Task objective:
Only the lines below from the one containing "Mn1 Ru6 V5 [No." to the one containing "Sc4RuPd3 [P4/mmm] |" should be repeated, both included and unchanged.

★ ★ ★ ★

DFT results

Cr1 Ga2 Sb2 [No. 72] | DFT-LDA | density of states within about 0.2 eV of the Fermi level: 0.225 states/eV per atom | spin polarisation near the Fermi level: 3.73 % | largest spin moment on one atom: 1.992 μB; vs lab value: Cr1 Ga2 Sb2 (orthorhombic Iba2): ordered moment = 1.5 μB (ceramic, for Cr, SQUID magnetometry)
Br1 H1 Hf1 S1 [No. 160], nanosheet, 2 layers | GLLB-SC | hole mass (harmonic mean over directions): 0.613 m_e
ordered Ga$_{0.5}$Al$_{0.5}$Cl$_2$ (001) [No. 14], 9.4 Å film | HSE06 hybrid DFT | calculated smallest direct gap: 5.361 eV
O3 Sb1 Sm3 [No. 12] | DFT (PBEsol) | volume: 19.6 Å³/atom; vs lab value: volume = 19.74 Å³/atom (293 K, diffraction)
ordered PbS$_{0.125}$Te$_{0.875}$ [No. 2], substitutional indium on the lead site (site 2 of 4), 1 in 16 | BLYP (remark: doubtful: it includes the strain energy of another functional's geometry) | substitution energy: 0.60 eV
Ga6 Ir2 Rh1 [No. 164], substitutional cadmium on the gallium site (next to 4 Ir), 1 in 24 | r2SCAN meta-GGA | lattice constant a: 4.163 Å | lattice constant c: 10.18 Å | mean distance from the doped site to its 4 nearest neighbours: 2.701 Å | change in volume per atom: 0.968 %
As1 Ca2 Cu2 P1 [No. 187] | BEEF-vdW | energy of formation: -0.83 eV/atom
BaCdP$_2$O$_7$ (barium cadmium pyrophosphate) [No. 2], substitutional nitrogen on the oxygen site (site 2 of 7), 1 in 28 | BEEF-vdW | net spin moment of the cell: 0.999 μB | largest spin moment on one atom: 0.521 μB
ordered Hg$_{0.5}$Zn$_{0.5}$Te [No. 33], neutral missing mercury atom, 32-atom cell, from the pure elements | DFT (PBEsol) | defect formation energy: 1.63 eV
Mn1 Ru6 V5 [No. 65] | DFT (PBEsol) (remark: not the ground state) | net moment: 0.39 μB/atom
Ni3 Rh1 (0001) [No. 194], 6.1 Å film | r2SCAN meta-GGA | net moment: 0.88 μB/atom
ordered YTe$_{0.5}$Se$_{0.5}$ [No. 99] | r2SCAN meta-GGA | density of states within about 0.4 eV of the Fermi level: 0.482 states/eV per atom
Sc4RuPd3 [P4/mmm] | DFT (PBEsol) | density of states within about 0.2 eV of the Fermi level: 0.539 states/eV per atom | shear modulus (Hill average): 43.59 GPa | Young's modulus (Hill average): 117.8 GPa | elastic constant C11: 194.4 GPa | elastic constant C12: 92.40 GPa | elastic constant C13: 116.2 GPa
Ga1 Mn1 Rh2 (110) [No. 225], 10.6 Å film | r2SCAN+rVV10 | density of states within about 0.2 eV of the Fermi level: 0.576 states/eV per atom | spin polarisation near the Fermi level: 45.68 % | largest spin moment on one atom: 4.188 μB
In3 Pd2 [No. 164], substitutional manganese on the palladium site, 1 in 12 | optB88-vdW (remark: doubtful) | density of states within about 0.4 eV of the Fermi level: 0.377 states/eV per atom | spin polarisation near the Fermi level: -10.54 %
Nb1 W1 (111) [No. 227], 11.1 Å film | PBEsol+SOC | density of states within about 0.2 eV of the Fermi level: 0.899 states/eV per atom
HfGeO$_4$ (hafnium germanate) [No. 113], (100)-oriented surface, 11.6 Å film | TASK | ionization energy: 7.76 eV
Ag1 Y4 Zn1 (110) [No. 123], 10.0 Å film | HLE17 | density of states within about 0.2 eV of the Fermi level: 1.307 states/eV per atom
Hf3Rh4Pt [P4/mmm] | DFT (PBEsol) | volume: 16.1 Å³/atom
Ag8 Au1 (100) [No. 139], 4.3 Å film | GAM | work function: 3.99 eV
Au1 Ga5 Te8 [No. 111] | DFT-LDA (remark: doubtful: it includes the strain energy of another functional's geometry) | energy of formation: -0.20 eV/atom
Ca2 Mo1 O6 Sc1 [No. 12], substitutional vanadium on the molybdenum site, 1 in 4 | HSE06 hybrid DFT (remark: doubtful: it includes the strain energy of another functional's geometry) | substitution energy: -1.67 eV
Al1 Au1 Pd4 [No. 12], neutral missing gold atom, 36-atom cell | HSE06 hybrid DFT | density of states within about 0.4 eV of the Fermi level: 0.330 states/eV per atom
Bi3 P1 Sn2 Zn2 [No. 5] | PET-OMAD-S (machine-learned potential) | volume: 30.4 Å³/atom
Fe13Ge3 [Pm-3m], Mo substituting for Fe (site 1 of 4), 1 in 26 | GAM | density of states within about 0.4 eV of the Fermi level: 0.769 states/eV per atom | spin polarisation near the Fermi level: -41.82 % | net spin moment of the cell: 58.89 μB | largest spin moment on one atom: 2.757 μB
wolframite-type magnesium molybdate, substitutional indium on the molybdenum site, 1 in 4 | DFT (PBEsol) | net spin moment of the cell: 3 μB | largest spin moment on one atom: 0.647 μB
S3 Se4 Te1 Zn8 [No. 6], neutral missing zinc atom (site 8 of 8), 32-atom cell, from the pure elements | DFT (PBEsol) (remark: doubtful) | defect formation energy: 2.64 eV
Mo1 S2 Te6 W3 [No. 25], neutral missing sulfur atom, 24-atom cell | r2SCAN meta-GGA | calculated gap between filled and empty levels: 0.021 eV
CuBS2 [I-42d], Co substituting for B, 1 in 10 | HLE17 | calculated gap between filled and empty levels: 0.000 eV
Mn1 Sn2 Te4 (100) [No. 12], 13.5 Å film | HSEsol (remark: doubtful: it includes the strain energy of another functional's geometry) | surface energy: 0.30 J/m2
Cu2ZnSiSe4 [Pmn21], Ni substituting for Si, 1 in 4 | r2SCAN+rVV10 (remark: doubtful: it includes the strain energy of another functional's geometry) | substitution energy: 1.18 eV
In8 Mg1, (001) surface slab, about 10 Å thick | HSE06 hybrid DFT | calculated band gap: 0.00 eV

★ ★ ★ ★

Your solution:
Mn1 Ru6 V5 [No. 65] | DFT (PBEsol) (remark: not the ground state) | net moment: 0.39 μB/atom
Ni3 Rh1 (0001) [No. 194], 6.1 Å film | r2SCAN meta-GGA | net moment: 0.88 μB/atom
ordered YTe$_{0.5}$Se$_{0.5}$ [No. 99] | r2SCAN meta-GGA | density of states within about 0.4 eV of the Fermi level: 0.482 states/eV per atom
Sc4RuPd3 [P4/mmm] | DFT (PBEsol) | density of states within about 0.2 eV of the Fermi level: 0.539 states/eV per atom | shear modulus (Hill average): 43.59 GPa | Young's modulus (Hill average): 117.8 GPa | elastic constant C11: 194.4 GPa | elastic constant C12: 92.40 GPa | elastic constant C13: 116.2 GPa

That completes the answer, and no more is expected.